H2o and o2 do not react at room temperature

Answers

Answered by sreyashreddy222
0
2 answers · Chemistry

Best Answer
The activation energy barrier to the reaction is indeed very large. The Arrhenius equation allows the rate constant, k, for a reaction to be determined:

k = Ae^(-Ea/RT)

where A = Arrhenius pre-exponential factor (depends on the system in question)
Ea = activation energy barrier in J/mol
R = 8.314 J/(K·mol)
T = absolute temperature in K

If Ea is sufficient large, k can be so close to zero that the reaction essentially will not occur at the temperature in question.

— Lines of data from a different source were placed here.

Simulation summary

formula & system & theory & remark & result \\
\hline
wurtzite GaN with La on 8.33% of the cation sites & (0001) film at -3% biaxial strain, one quasi-random Ga44La4N48 cell, single domain & DFT (LDA) & not checked against measurements & elastic modulus C11 337 GPa; elastic modulus C12 172 GPa; elastic modulus C13 127 GPa; elastic modulus C33 384 GPa; elastic modulus C44 70 GPa \\
yttrium-doped wurtzite GaN (16.7% of cation sites) & (0001)-oriented film at -1% biaxial strain, single Ga$_{40}$Y$_{8}$N$_{48}$ special quasirandom structure, monodomain & r2SCAN+rVV10 & not checked against measurements & elastic modulus C11 297 GPa; elastic modulus C12 144 GPa; elastic modulus C13 119 GPa; elastic modulus C33 301 GPa; elastic modulus C44 72 GPa \\
Y- and W-codoped o-Hf$_{0.5}$Zr$_{0.5}$O$_{2}$ (Pca2₁), Y at 12.5% and W at 6.25% of the cation sublattice & fully relaxed, one Hf$_{13}$Zr$_{13}$Y$_{4}$W$_{2}$O$_{64}$ special quasirandom structure (SQS), single-domain, x_1 along the long axis and x_3 along P, with P referenced to fluorite & r2SCAN+rVV10 & not checked against measurements & elastic modulus C11 324 GPa; elastic modulus C22 363 GPa; elastic modulus C33 359 GPa; elastic modulus C23 119 GPa; elastic modulus C13 97 GPa; elastic modulus C12 124 GPa \\
polar orthorhombic (Pca21) Hf0.5Zr0.5O2 with Ca on 3.12% of the cation sites and compensating vacancies on 1.56% of the O sites & stress-free, one quasi-random Zr16Hf15CaO63 cell, single domain, axis 1 the long one and 3 along the polarization as counted from fluorite & r2SCAN+rVV10 & not checked against measurements & elastic modulus C11 378 GPa; elastic modulus C22 388 GPa; elastic modulus C33 384 GPa; elastic modulus C23 128 GPa; elastic modulus C13 118 GPa; elastic modulus C12 150 GPa \\
ytterbium-doped wurtzite AlN (16.7% of cation sites) & unstressed single-domain crystal, disorder represented by a single Al$_{40}$Yb$_{8}$N$_{48}$ quasirandom cell & r2SCAN+rVV10 & not checked against measurements & elastic modulus C11 330 GPa; elastic modulus C12 142 GPa; elastic modulus C13 122 GPa; elastic modulus C33 289 GPa; elastic modulus C44 102 GPa \\
Hf$_{0.5}$Zr$_{0.5}$O$_{2}$ (Pca2₁) doped with Ti at 9.38% of the cation sublattice & fully relaxed, one Zr$_{15}$Hf$_{14}$Ti$_{3}$O$_{64}$ special quasirandom structure (SQS), single-domain, x_1 along the long axis and x_3 along P, with P referenced to fluorite & DFT (LDA) & not checked against measurements & elastic modulus C11 355 GPa; elastic modulus C22 391 GPa; elastic modulus C33 372 GPa; elastic modulus C23 122 GPa; elastic modulus C13 98 GPa; elastic modulus C12 137 GPa \\
wurtzite-structure AlN containing 16.7 at.% magnesium and 16.7 at.% hafnium relative to total cations & (0001)-oriented film at -2% biaxial strain, single Al$_{32}$Mg$_{8}$Hf$_{8}$N$_{48}$ special quasirandom structure, monodomain & r2SCAN+rVV10 & not checked against measurements & elastic modulus C11 333 GPa; elastic modulus C12 156 GPa; elastic modulus C13 124 GPa; elastic modulus C33 285 GPa; elastic modulus C44 87 GPa \\
polar orthorhombic (Pca21) ZrO2 & (011) film at +2% biaxial strain, single domain, axis 1 the long one and 3 along the polarization as counted from fluorite & r2SCAN+rVV10 & not checked against measurements & elastic modulus C11 276 GPa; elastic modulus C22 354 GPa; elastic modulus C33 356 GPa; elastic modulus C23 109 GPa; elastic modulus C13 69 GPa; elastic modulus C12 98 GPa \\
wurtzite-structure AlN containing 4.17 at.% strontium and 4.17 at.% titanium relative to total cations & unstressed single-domain crystal, disorder represented by a single Al$_{44}$Sr$_{2}$Ti$_{2}$N$_{48}$ quasirandom cell & r2SCAN+rVV10 & not checked against measurements & elastic modulus C11 362 GPa; elastic modulus C12 140 GPa; elastic modulus C13 113 GPa; elastic modulus C33 334 GPa; elastic modulus C44 108 GPa \\
lutetium-doped wurtzite GaN (16.7% of cation sites) & unstressed single-domain crystal, disorder represented by a single Ga$_{40}$Lu$_{8}$N$_{48}$ quasirandom cell & r2SCAN+rVV10 & not checked against measurements & elastic modulus C11 303 GPa; elastic modulus C12 136 GPa; elastic modulus C13 116 GPa; elastic modulus C33 296 GPa; elastic modulus C44 81 GPa \\
wurtzite-structure Al$_{0.67}$Sc$_{0.33}$N containing 2.08 at.% magnesium and 2.08 at.% hafnium relative to total cations & unstressed single-domain crystal, disorder represented by a single Al$_{30}$Sc$_{16}$HfMgN$_{48}$ quasirandom cell & DFT-r2SCAN & not checked against measurements & elastic modulus C11 305 GPa; elastic modulus C12 147 GPa; elastic modulus C13 131 GPa; elastic modulus C33 203 GPa; elastic modulus C44 102 GPa \\
polar orthorhombic (Pca21) HfO2 with Yb on 12.5% of the cation sites and compensating vacancies on 3.12% of the O sites & stress-free, one quasi-random Hf28Yb4O62 cell, single domain, axis 1 the long one and 3 along the polarization as counted from fluorite & DFT-PBEsol & not checked against measurements & elastic modulus C11 336 GPa; elastic modulus C22 375 GPa; elastic modulus C33 379 GPa; elastic modulus C23 131 GPa; elastic modulus C13 114 GPa; elastic modulus C12 145 GPa \\
polar orthorhombic (Pca21) HfO2 with N on 1.56% of the anion sites and F on 1.56% of the anion sites & stress-free, Hf32O62NF cell, single domain, axis 1 the long one and 3 along the polarization as counted from fluorite & DFT-r2SCAN & not checked against measurements & elastic modulus C11 390 GPa; elastic modulus C22 416 GPa; elastic modulus C33 414 GPa; elastic modulus C23 135 GPa; elastic modulus C13 112 GPa; elastic modulus C12 148 GPa \\
La,Al-codoped polar orthorhombic (Pca2_1) HfO$_{2}$ with La on 3.12% and Al on 3.12% of the cation sites and compensating vacancies on 1.56% of the O sites & fully relaxed, one Hf$_{30}$LaAlO$_{63}$ special quasirandom structure (SQS), single-domain, x_1 along the long axis and x_3 along P, with P referenced to fluorite & DFT-PBEsol & not checked against measurements & elastic modulus C11 358 GPa; elastic modulus C22 352 GPa; elastic modulus C33 349 GPa; elastic modulus C23 112 GPa; elastic modulus C13 103 GPa; elastic modulus C12 135 GPa \\
vacancy-compensated Zn-doped Pca2₁ ZrO$_{2}$, Zn on 6.25% of cation sites and vacancies on 3.12% of O sites & fully relaxed, one Zr$_{30}$Zn$_{2}$O$_{62}$ special quasirandom structure (SQS), single-domain, x_1 along the long axis and x_3 along P, with P referenced to fluorite & r2SCAN+rVV10 & not checked against measurements & elastic modulus C11 326 GPa; elastic modulus C22 367 GPa; elastic modulus C33 373 GPa; elastic modulus C23 129 GPa; elastic modulus C13 102 GPa; elastic modulus C12 132 GPa \\
polar orthorhombic (Pca21) HfO2 with Gd on 6.25% of the cation sites, Si on 3.12% of the cation sites and compensating vacancies on 1.56% of the O sites & stress-free, one quasi-random Hf29Gd2SiO63 cell, single domain, axis 1 the long one and 3 along the polarization as counted from fluorite & DFT (LDA) & not checked against measurements & elastic modulus C11 362 GPa; elastic modulus C22 387 GPa; elastic modulus C33 386 GPa; elastic modulus C23 133 GPa; elastic modulus C13 127 GPa; elastic modulus C12 149 GPa \\
cadmium-doped wurtzite ZnO (25% of cation sites) & (0001)-oriented film at +3% biaxial strain, single Zn$_{36}$Cd$_{12}$O$_{48}$ special quasirandom structure, monodomain & DFT-r2SCAN & not checked against measurements & elastic modulus C11 179 GPa; elastic modulus C12 108 GPa; elastic modulus C13 99 GPa; elastic modulus C33 129 GPa; elastic modulus C44 38 GPa \\
wurtzite-type AlN substituted with zinc on 18.8% of the cation sites and compensating nitrogen vacancies on 6.25% of the nitrogen sites & unstressed single-domain crystal, disorder represented by a single Al$_{39}$Zn$_{9}$N$_{45}$ quasirandom cell & DFT-r2SCAN & not checked against measurements & elastic modulus C11 320 GPa; elastic modulus C12 120 GPa; elastic modulus C13 98 GPa; elastic modulus C33 305 GPa; elastic modulus C44 94 GPa \\
Ga- and Ta-codoped o-Hf$_{0.5}$Zr$_{0.5}$O$_{2}$ (Pca2₁), Ga at 12.5% and Ta at 12.5% of the cation sublattice & fully relaxed, one Hf$_{12}$Zr$_{12}$Ga$_{4}$Ta$_{4}$O$_{64}$ special quasirandom structure (SQS), single-domain, x_1 along the long axis and x_3 along P, with P referenced to fluorite & r2SCAN+rVV10 & not checked against measurements & elastic modulus C11 256 GPa; elastic modulus C22 360 GPa; elastic modulus C33 377 GPa; elastic modulus C23 121 GPa; elastic modulus C13 67 GPa; elastic modulus C12 88 GPa \\
orthorhombic Pca2_1 Hf$_{0.5}$Zr$_{0.5}$O$_{2}$:Ca (3.12% of cation sites) with compensating vacancies on 1.56% and additional uncompensated vacancies on 3.12% of the O sites & fully relaxed, one Zr$_{16}$Hf$_{15}$CaO$_{61}$ special quasirandom structure (SQS), single-domain, x_1 along the long axis and x_3 along P, with P referenced to fluorite & r2SCAN+rVV10 & not checked against measurements & elastic modulus C11 377 GPa; elastic modulus C22 386 GPa; elastic modulus C33 380 GPa; elastic modulus C23 129 GPa; elastic modulus C13 118 GPa; elastic modulus C12 148 GPa \\
wurtzite-structure AlN with an overall cation-site La fraction of 25% and the dopants placed only in every other basal plane & single-domain configuration, supercell of Al$_{36}$La$_{12}$N$_{48}$, σ$_{ij}$ = 0 for all components & DFT-PBEsol & not checked against measurements & elastic modulus C11 220 GPa; elastic modulus C12 108 GPa; elastic modulus C13 92 GPa; elastic modulus C33 259 GPa; elastic modulus C44 30 GPa \\
HfO$_{2}$ (Pca2₁) doped with Si at 6.25% of the cation sublattice & (001) layer strained biaxially by -3%, random alloy modelled by a single Hf$_{30}$Si$_{2}$O$_{64}$ SQS, no domain walls, long axis as 1 and polarization direction as 3, fluorite taken as the nonpolar reference & DFT-PBEsol & not checked against measurements & elastic modulus C11 456 GPa; elastic modulus C22 374 GPa; elastic modulus C33 372 GPa; elastic modulus C23 160 GPa; elastic modulus C13 140 GPa; elastic modulus C12 206 GPa \\
beryllium-doped wurtzite ZnO (25% of cation sites) & unstressed single-domain crystal, disorder represented by a single Zn$_{36}$Be$_{12}$O$_{48}$ quasirandom cell & DFT-PBEsol & not checked against measurements & elastic modulus C11 234 GPa; elastic modulus C12 125 GPa; elastic modulus C13 109 GPa; elastic modulus C33 245 GPa; elastic modulus C44 49 GPa \\
wurtzite-structure AlN containing 16.7 at.% zinc and 16.7 at.% hafnium relative to total cations & (0001)-oriented film at +2% biaxial strain, single Al$_{32}$Zn$_{8}$Hf$_{8}$N$_{48}$ special quasirandom structure, monodomain & DFT (LDA) & not checked against measurements & elastic modulus C11 299 GPa; elastic modulus C12 133 GPa; elastic modulus C13 126 GPa; elastic modulus C33 208 GPa; elastic modulus C44 101 GPa \\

If you look at the situation in terms of collision theory, the collision of H2 and O2 needs to have enough energy to overcome the Ea barrier, and if the probability of this is sufficiently small then the reaction will essentially not occur. It's the same idea with spontaneous human combustion... the thermodynamics (energies) favour it occurring, but the kinetics make it essentially impossible to occur at room temperature. So, it is not so much that the reaction CANNOT occur, it is that the chances of it occurring are so small that, for all practical purposes, it DOES NOT occur.

Now, the question becomes why can you set of the explosion with only a spark... well, the spark gives enough energy to a small group of molecules for them to react, and the reaction releases alot of energy, which in turn allows other nearby collisions to have enough energy to overcome the Ea barrier, and so on.